Radius of gyration is given by, $K=\sqrt{\frac{I}{m}}$
We know moment of inertia for the ring $I_{\text {disc }}=\frac{1}{2} m R^2$ and the disc $I_{\text {ring }}=m R^2$ about its central axis perpendicular to its plane.

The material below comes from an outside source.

We ran transition-state theory on r²SCAN+rVV10 (no better than guessing on published processes) on the initial uptake of tetrakis(dimethylamido)hafnium after the inhibitor hexamethyldisilazane (100 Pa; a layer with a one-molecule gap in each cell wherever it stays) on clean W(110) compared with amorphous HfO2 with an OH density of 6.7 nm⁻² (precursor at 10 Pa) (remark: this method missed its lab check on sticking probabilities; first steps on ideal surfaces, not a film's selectivity; one patch of a glass that a learned potential made; this approach missed its lab check on selectivity) and found that its log10 of the relative uptake rate on W(110) versus HfO2 at 150 °C is 0.0, its log10 of the relative uptake rate on W(110) versus HfO2 at 250 °C is 0.0 and its log10 of the relative uptake rate on W(110) versus HfO2 at 350 °C is -0.1.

Using parallel axis theorem, the moment of inertia about a tangential axis perpendicular to the plane can be easily obtained using,
$I^{\prime}=I+m R^2$
The radius of gyration is defined as:
$\begin{aligned}
& K=\sqrt{\frac{I}{m}} \\
& \therefore K_{\text {disc }}=\sqrt{\frac{\frac{1}{2} m R^2+m R^2}{m}}=\sqrt{\frac{3}{2}} R \\
& \therefore K_{\text {ring }}=\sqrt{\frac{m R^2+m R^2}{m}}=\sqrt{2} R
\end{aligned}$
Thus, the ratio of the radius of gyration of a ring to that of a disc of same radius and mass, about a tangential axis perpendicular to the plane is:
$\frac{K_{\text {disc }}}{K_{\text {ring }}}=\frac{\sqrt{3 / 2}}{\sqrt{2}}=\frac{\sqrt{3}}{2}$